I read in the PTX document from NVIDIA that “PTX is a low-level parallel thread execution virtual machine (VM) and
virtual instruction set architecture (ISA)”. Can you guys elaboarte this concept in a little bit detail?


Which part?

A virtual instruction set architecture is simply an instruction set that can be compiled to, but requires additional transformations before it can be executed by hardware. The idea is that you can do most of the compiler optimizations on the virtual ISA and then target many different processors by doing simple instruction to instruction translations.

Probably the most widespread use of this design philosophy is Java; bytecode is a virtual instruction set assumed to be run on a virtual stack based machine.

The line is actually very blurry between virtual instruction sets and traditional ISAs, as many designs actually treat x86 as a virtual ISA because it is so widespread. In the early 90s Intel added a hardware decoder that translates x86 into RISC-like instructions. The processor fetches x86 instruction, hardware translates them into RISC instructions, and the processor executes the RISC instructions rather than x86. In this case, you can think of x86 as a virtual instruction set because it is not executed directly by the processor. This approach was later augmented in the mid-late 90s for x86 by Transmeta and DEC to do the decoding in software rather than hardware. Transmeta built a VLIW processor and DEC built a RISC processor; both of them used just in time compilers to translate programs from x86 to their native ISA immediately before they were executed.

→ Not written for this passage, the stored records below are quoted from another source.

Calculated properties

LDA predicts that NaNbO3 [R3c] has a lattice parameter a of 5.413 Å, a cell parameter along the c axis of 13.56 Å and a density ρ of 4.744 g/cm^3. Experimentally, it has a = 5.486, c = 13.73 Å (84 K, diffraction). Experimentally, NaNbO3 (orthorhombic, Pbcm) has a density of 4.55 g/cm³.
PBEsol predicts that BVO4 [#82] has a lattice parameter a of 4.991 Å, a cell parameter along the c axis of 7.264 Å, a density ρ of 2.308 g/cm^3, a ⟨d_NN⟩ of 1.501 Å, a d_min(O–first shell) of 1.460 Å and a longest O–neighbour distance in the first coordination sphere of 1.460 Å.
PBE predicts that ordered PtNiGe0.5Si1.5 [#6] (+2.4% [001] uniaxial strain) has a lattice parameter a of 5.440 Å, a b of 3.460 Å, a cell parameter along the c axis of 6.060 Å, a density ρ of 9.674 g/cm^3, a ⟨d_NN⟩ of 2.376 Å and a d_min(Ni–first shell) of 2.317 Å.
PBEsol predicts that B4N3As [Pmm2] (+1% biaxial strain in the (100) plane) has a lattice parameter a of 2.727 Å, a b of 5.689 Å, a cell parameter along the c axis of 3.933 Å, a density ρ of 4.358 g/cm^3, a ⟨d_NN⟩ of 1.656 Å and a d_min(B–first shell) of 1.576 Å.
PBEsol predicts that the Fe-Pt-Ni compound FePtNi2 [#25] has a lattice parameter a of 2.634 Å, a b of 4.150 Å, a cell parameter along the c axis of 4.401 Å, a density ρ of 12.71 g/cm^3 and a ⟨d_NN⟩ of 2.522 Å.
PBEsol predicts that ordered Sn0.25Ge0.75 [#156] (+1.2% [0001] uniaxial strain) has a lattice parameter a of 4.160 Å, a cell parameter along the c axis of 13.83 Å, a density ρ of 5.393 g/cm^3, a ⟨d_NN⟩ of 2.534 Å, a d_min(Ge–first shell) of 2.482 Å and a longest Ge–neighbour distance in the first coordination sphere of 2.680 Å.
r²SCAN gives Ba3Mn2O8 [R-3m] a lattice parameter a of 5.716 Å, a cell parameter along the c axis of 21.44 Å, a density ρ of 5.336 g/cm^3 and a ⟨d_NN⟩ of 1.915 Å. As measured, it has a = 5.711, c = 21.444 Å (295 K, diffraction) and a density of 5.25 g/cm³.
PBE predicts that Ir2PtCuAl4 [Pm] (-2% uniaxial strain along [100]) has a lattice parameter a of 5.271 Å, a b of 2.896 Å, a cell parameter along the c axis of 7.834 Å, a density ρ of 10.89 g/cm^3, a ⟨d_NN⟩ of 2.580 Å and a d_min(Cu–first shell) of 2.632 Å.
PBE gives β-Ge3N4 [P63/m] (started as P63/m) a lattice parameter a of 8.127 Å, a cell parameter along the c axis of 3.113 Å, a density ρ of 5.108 g/cm^3, a ⟨d_NN⟩ of 1.853 Å and a minimum distance from Ge to any other atom of 1.852 Å. Experiment gives it a = 8.038, c = 3.074 Å (powder). Experiment gives Ge3N4 (hexagonal) a density of 5.25 g/cm³ (powder, 298 K).
PBEsol predicts that ordered Ga0.75Al0.25N [#215] (+1% [111] uniaxial strain) has a lattice parameter a of 4.476 Å, a density ρ of 5.410 g/cm^3, a ⟨d_NN⟩ of 1.918 Å, a d_min(Ga–first shell) of 1.949 Å, a longest Ga–neighbour distance in the first coordination sphere of 1.958 Å and a mean transverse strain ε_trans of -0.169 %.
PBE gives LiNbS3 [R3c] a lattice parameter a of 6.323 Å, a cell parameter along the c axis of 17.00 Å, a density ρ of 3.318 g/cm^3, a ⟨d_NN⟩ of 2.362 Å, a d_min(S–first shell) of 2.316 Å and a longest S–neighbour distance in the first coordination sphere of 2.648 Å.
PBEsol gives Tl2InI3 (thallium indium iodide) [#65] a lattice parameter a of 5.831 Å, a b of 17.51 Å, a cell parameter along the c axis of 4.125 Å, a density ρ of 7.131 g/cm^3, a ⟨d_NN⟩ of 3.568 Å and a d_min(I–first shell) of 3.564 Å.
PBE predicts that the Ni-Pt compound NiPt [#156] (spin polarization neglected) has a lattice parameter a of 2.710 Å, a cell parameter along the c axis of 12.73 Å, a density ρ of 15.61 g/cm^3 and a ⟨d_NN⟩ of 2.558 Å.
PBEsol predicts that the La-Au-Ag-Al compound La2AuAgAl6 [#99] (-2% [010] uniaxial strain) has a lattice parameter a of 4.300 Å, a cell parameter along the c axis of 11.03 Å, a density ρ of 6.061 g/cm^3, a ⟨d_NN⟩ of 2.661 Å, a d_min(Al–first shell) of 2.496 Å and a longest Al–neighbour distance in the first coordination sphere of 2.693 Å.
PBEsol gives CdInTeSe [#123] (+1.5% [110] uniaxial strain) a lattice parameter a of 4.207 Å, a cell parameter along the c axis of 5.815 Å, a density ρ of 6.998 g/cm^3, a ⟨d_NN⟩ of 2.908 Å, a d_min(In–first shell) of 2.908 Å and a longest In–neighbour distance in the first coordination sphere of 3.002 Å.
PBEsol gives ordered K0.5Li0.5Te [#194] (under an applied pressure of 3 GPa) a lattice parameter a of 4.647 Å, a cell parameter along the c axis of 12.79 Å, a density ρ of 4.183 g/cm^3, a ⟨d_NN⟩ of 2.932 Å, a d_min(Li–first shell) of 3.011 Å and a longest Li–neighbour distance in the first coordination sphere of 3.011 Å.
PBEsol gives Fe2AlO4 spinel [#227] ((111) plane strained biaxially by +0.75%) a lattice parameter a of 8.280 Å, a density ρ of 4.744 g/cm^3, a ⟨d_NN⟩ of 1.872 Å, a d_min(O–first shell) of 1.792 Å, a longest O–neighbour distance in the first coordination sphere of 1.796 Å and a strain along the (111) plane normal of -0.742 %. Experimentally, unstrained Fe2AlO4 (Fd-3m) has a = 8.31 Å (powder XRD).
PBE predicts that δ-tungsten carbide ((0001) plane strained biaxially by -3%) has a lattice parameter a of 2.836 Å, a cell parameter along the c axis of 2.884 Å, a density ρ of 16.19 g/cm^3, a ⟨d_NN⟩ of 2.182 Å, a d_min(W–first shell) of 2.182 Å and a longest W–neighbour distance in the first coordination sphere of 2.182 Å. In the lab, unstrained WC (P-6m2) shows a density of 15.8 g/cm³ (ceramic, sintered). In the lab, unstrained WC (δ-WC, hexagonal, P-6m2) shows a = 2.906, c = 2.839 Å (298 K).
rev-vdW-DF2 gives ordered GeS0.25Se0.5Te0.25 [#6] a lattice parameter a of 4.463 Å, a b of 3.920 Å, a cell parameter along the c axis of 11.10 Å, a density ρ of 5.199 g/cm^3, a ⟨d_NN⟩ of 2.556 Å and a cell angle beta (conventional cell) of 90.44 °.
PBEsol gives ordered Ta0.5Nb0.5Co3 [#187] ((0001) plane strained biaxially by -1.2%) a lattice parameter a of 5.047 Å, a cell parameter along the c axis of 4.136 Å, a density ρ of 11.42 g/cm^3, a ⟨d_NN⟩ of 2.433 Å, a d_min(Nb–first shell) of 2.525 Å and a longest Nb–neighbour distance in the first coordination sphere of 2.569 Å.
PBE+U gives BaCr2O5 (barium chromium oxide) [#12] a lattice parameter a of 16.89 Å, a b of 3.875 Å, a cell parameter along the c axis of 9.593 Å and a cell angle beta (conventional cell) of 102.3 °.
r²SCAN gives anti-CdCl2-type Cs2O [R-3m] (at 2 GPa) a lattice parameter a of 4.093 Å, a cell parameter along the c axis of 18.77 Å, a density ρ of 5.157 g/cm^3, a ⟨d_NN⟩ of 2.808 Å, a d_min(Cs–first shell) of 2.808 Å and a longest Cs–neighbour distance in the first coordination sphere of 2.808 Å. As measured, Cs2O (C19 (CdCl2 type), R-3m) at ambient pressure has a = 4.28 Å. As measured, Cs2O (R-3m) at ambient pressure has a density of 4.68 g/cm³.
r²SCAN+D3(BJ) predicts that NbWMoS6 (niobium tungsten molybdenum sulfide) [#8] has a lattice parameter a of 12.19 Å, a b of 3.232 Å, a cell parameter along the c axis of 9.590 Å, a density ρ of 5.731 g/cm^3, a ⟨d_NN⟩ of 2.410 Å and a cell angle beta (conventional cell) of 119.9 °.
r²SCAN predicts that LaAg2In [Fm-3m] has a lattice parameter a of 7.201 Å, a density ρ of 8.351 g/cm^3, a ⟨d_NN⟩ of 3.118 Å, a d_min(In–first shell) of 3.118 Å and a longest In–neighbour distance in the first coordination sphere of 3.118 Å. Measurements on it find a = 7.156 Å (diffraction).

Around 2003-2004 the LLVM compiler project created a virtual ISA that differed from most other virtual ISAs by adopting a philosophy that you could retain a significant amount of information from the high level language in the instruction set that would make it easier to do compiler optimizations on an already compiled binary. Rather than having registers treated as bits, they explicitly type all registers and instructions (int,char,float,etc), always store registers in SSA form, build memory allocation and exception handling semantics into the language, and add support for complex data structures (structs/unions) in the ISA. The point is that translating from this virtual ISA is just as easy as Java bytecode or x86, but if you want to re-optimize the code, it is dramatically easier.

I view PTX as an extension to LLVM with explicit support for parallelism, if you look at the actual instructions they are very similar. PTX throws away support for memory allocation and exception handling in the ISA because they do not apply to GPUs at this point. LLVM assumes a single thread of execution whereas PTX assumes the CUDA single program multiple thread model: many threads execute the same instructions and take different control flow paths based on input data.

I think that NVIDIA uses PTX because they want to be able to change the architecture of their GPUs and still support legacy applications. To accomplish this, every CUDA program is first compiled into PTX and then translated to the native ISA of a particular GPU by the driver.